It seems that there is a problem with your package. When packaging, the package path of httpclient will be relocated to to org.apache.flink.shaded.clickhouse, and org/apache/http/conn/DnsResolver will definitely not be found.

itinycheng commented 1 year ago

You should use the package that includes dependencies.

Dsrong commented 1 year ago

yes,it's cause by dependencies,but new issue is comming; flink-cdc -> clickhouse

CREATE TABLE ods_cux_org_organization_definit ( ORGANIZATION_ID STRING ,BUSINESS_GROUP_ID STRING ,USER_DEFINITION_ENABLE_DATE STRING ,DISABLE_DATE STRING ,ORGANIZATION_CODE STRING ,ORGANIZATION_NAME STRING ,SET_OF_BOOKS_ID STRING ,CHART_OF_ACCOUNTS_ID STRING ,INVENTORY_ENABLED_FLAG STRING ,OPERATING_UNIT BIGINT ,LEGAL_ENTITY BIGINT ,OU_NAME STRING ,COMPANY_CODE STRING ,COMPANY_NAME STRING ,OU_CODE STRING ) WITH ( 'connector' = 'kafka', 'topic' = 'apps_cux_org_organization_definit', 'properties.bootstrap.servers' = 'ip:9092', 'properties.group.id' = 'testGroup1', 'scan.startup.mode' = 'earliest-offset', 'format' = 'debezium-json' );

CREATE TABLE MyUserTable ( ORGANIZATION_ID STRING ,BUSINESS_GROUP_ID STRING ,USER_DEFINITION_ENABLE_DATE STRING ,DISABLE_DATE STRING ,ORGANIZATION_CODE STRING ,ORGANIZATION_NAME STRING ,SET_OF_BOOKS_ID STRING ,CHART_OF_ACCOUNTS_ID STRING ,INVENTORY_ENABLED_FLAG STRING ,OPERATING_UNIT BIGINT ,LEGAL_ENTITY BIGINT ,OU_NAME STRING ,COMPANY_CODE STRING ,COMPANY_NAME STRING ,OU_CODE STRING ,PRIMARY KEY (ORGANIZATION_ID) NOT ENFORCED ) WITH ( 'connector' = 'clickhouse', 'url' = 'clickhouse://ip:8123', 'database-name' = 'default', 'username' = 'default', 'password' = '999999', 'table-name' = 'cux_org_organization_definit', 'sink.batch-size' = '10', 'sink.flush-interval' = '10', 'sink.max-retries' = '3' );

insert into MyUserTable select * from ods_cux_org_organization_definit

2023-03-04 16:01:33,288 ERROR org.apache.flink.connector.clickhouse.internal.executor.ClickHouseExecutor [] - ClickHouse executeBatch error, retry times = 2 java.sql.SQLSyntaxErrorException: Query must be like 'INSERT INTO [db.]table [(c1, c2, c3)] VALUES (?, ?, ?)'. Got: ALTER TABLE default.apps_cux_org_organization_definit UPDATE business_group_id=?, user_definition_enable_date=?, disable_date=?, organization_code=?, organization_name=?, set_of_books_id=?, chart_of_accounts_id=?, inventory_enabled_flag=?, operating_unit=?, legal_entity=?, ou_name=?, company_code=?, company_name=?, ou_code=? WHERE organization_id=? at ru.yandex.clickhouse.ClickHousePreparedStatementImpl.executeBatch(ClickHousePreparedStatementImpl.java:327) ~[clickhouse-jdbc-0.2.4.jar:?]
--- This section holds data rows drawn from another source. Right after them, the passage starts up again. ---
Calculated properties

compound & symmetry & system & experiment & theory & remark & result \\
\hline
BaPdCdGa & R3m & +1% uniaxial strain along [0001] & - & PET-OMAD-S (machine-learned potential) & without LO-TO splitting & top zone-centre optical mode 177 1/cm \\
K3NaTe2 & P-4m2 & - & - & optB88-vdW & - & ΔE_f -1.1 eV/atom \\
Ca2SnS3 & P-3m1 & - & - & MACE-MPA-0 (machine-learned potential) & - & second-order elastic constant C44 42.02 GPa; Voigt-Reuss-Hill Poisson ratio ν_VRH 0.256; v_L (polycrystal) 5.494 km s⁻¹; transverse wave speed c_T in a polycrystalline solid 3.148 km s⁻¹; Debye temperature (elastic) 359.3 K \\
AlP & I4/m & at 1 GPa & - & SOGGA & - & N(E) within ~0.2 eV of E_F 0.325 states/eV per atom \\
ScPdAg & Cmcm & on the lattice of ScPdZn & - & DFT (r2SCAN) & - & avg. NN distance r_NN 2.676 Å; ⟨d_NN⟩ (Ag site, 12-fold coordination) 2.891 Å \\
LaZnGa & Imm2 & - & - & r2SCAN+D3(BJ)+SOC & - & N(E) within ~0.2 eV of E_F 0.442 states/eV per atom \\
ZnS & R3m & +4.5% biaxial strain in the (0001) plane & unstrained ZnS (16-layer polytype, P63mc): volume = 19.78 Å³/atom (diffraction) & hybrid DFT (HSE06) & - & cell volume per atom 21 A^3/atom \\
Ca3MgO & Pm-3m & - & - & DFT-PBEsol & - & room-temperature resistivity 21 μΩ cm \\
CsAg2TlCl4 & P2/m & - & - & DFT-PBEsol & doubtful & hole conductivity effective mass (directional harmonic mean) 1.202 mₑ \\
Mg3GeN3 & R-3 & - & - & DFT-PBEsol & - & electron band mass 1.04 mₑ \\
Rb3Al2GaBi3H3 & R3 & +2% uniaxial strain along [1-100] & - & GW (G0W0@r2SCAN) & - & computed E_gap 0.9 eV \\
CoNi3S4 & P-43m & - & - & DFT-PBEsol & without LO-TO splitting & top zone-centre optical mode 365 1/cm \\
ScGa2AlN4 & Amm2 & - & - & MACE-MPA-0 (machine-learned potential) & without LO-TO splitting & top zone-centre optical mode 659 1/cm \\
Pb2HgZnS4 & P3m1 & - & - & DFT-PBEsol & - & cell volume per atom 27 A^3/atom \\
Gd3RbNa2S6 & C2/m & - & - & DFT-PBEsol & - & lowest zone-centre optic mode frequency (negative when imaginary) 73.73 1/cm \\
Sn3C5 & P-43m & - & - & DFT-PBEsol & - & computed E_gap 0.0 eV \\
Ca4Bi2O & I4/mmm & - & - & BLYP & - & lowest zone-centre optic mode frequency (negative when imaginary) -42.80 1/cm \\
InNbO3 & P4mm & - & - & SevenNet-0 (machine-learned potential) & - & cell volume per atom 17 A^3/atom \\
Co4Ga3Ge & P4/mmm & +0.5% uniaxial strain along [110] & - & DFT (r2SCAN) & - & lowest zone-centre optic mode frequency (negative when imaginary) 67.12 1/cm \\
TaTiCN & Pmn2_1 & - & - & DFT (r2SCAN) & - & room-temperature resistivity 34 μΩ cm \\
In4NAs3 & R3m & -2.4% biaxial strain in the (0001) plane & - & DFT (r2SCAN) & - & out-of-plane strain normal to (0001) 1.551 % \\
TiSnTe & P4/nmm & - & - & DFT (r2SCAN) & doubtful & basal-plane ρ_e-ph at 300 K 42.71 μΩ cm; c-axis resistivity due to electron-phonon scattering at 300 K 475.9 μΩ cm; dimensionless electron–phonon coupling λ_el-ph 0.150; electronic MFP λ_e (T = 300 K) 6.917 nm \\
HfPtGe & P6_3mc & - & - & PET-MAD-S 1.6 (machine-learned potential) & - & ΔE_f -1.0 eV/atom \\
Ni2AuGa & P4/mmm & +2.4% biaxial strain in the (001) plane & - & r2SCAN+rVV10 & - & computed E_gap 0.0 eV \\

itinycheng commented 1 year ago

@denghaibin92

  1. The connector depends on clickhouse-jdbc-0.3.1.jar, you should exclude clickhouse-jdbc-0.2.4.jar from your project.
  2. When the table definition inclouds a primary key, upsert mode is used. you need to pay more attention to the sink.update-strategy and sink.ignore-delete options.
Dsrong commented 1 year ago

Thank!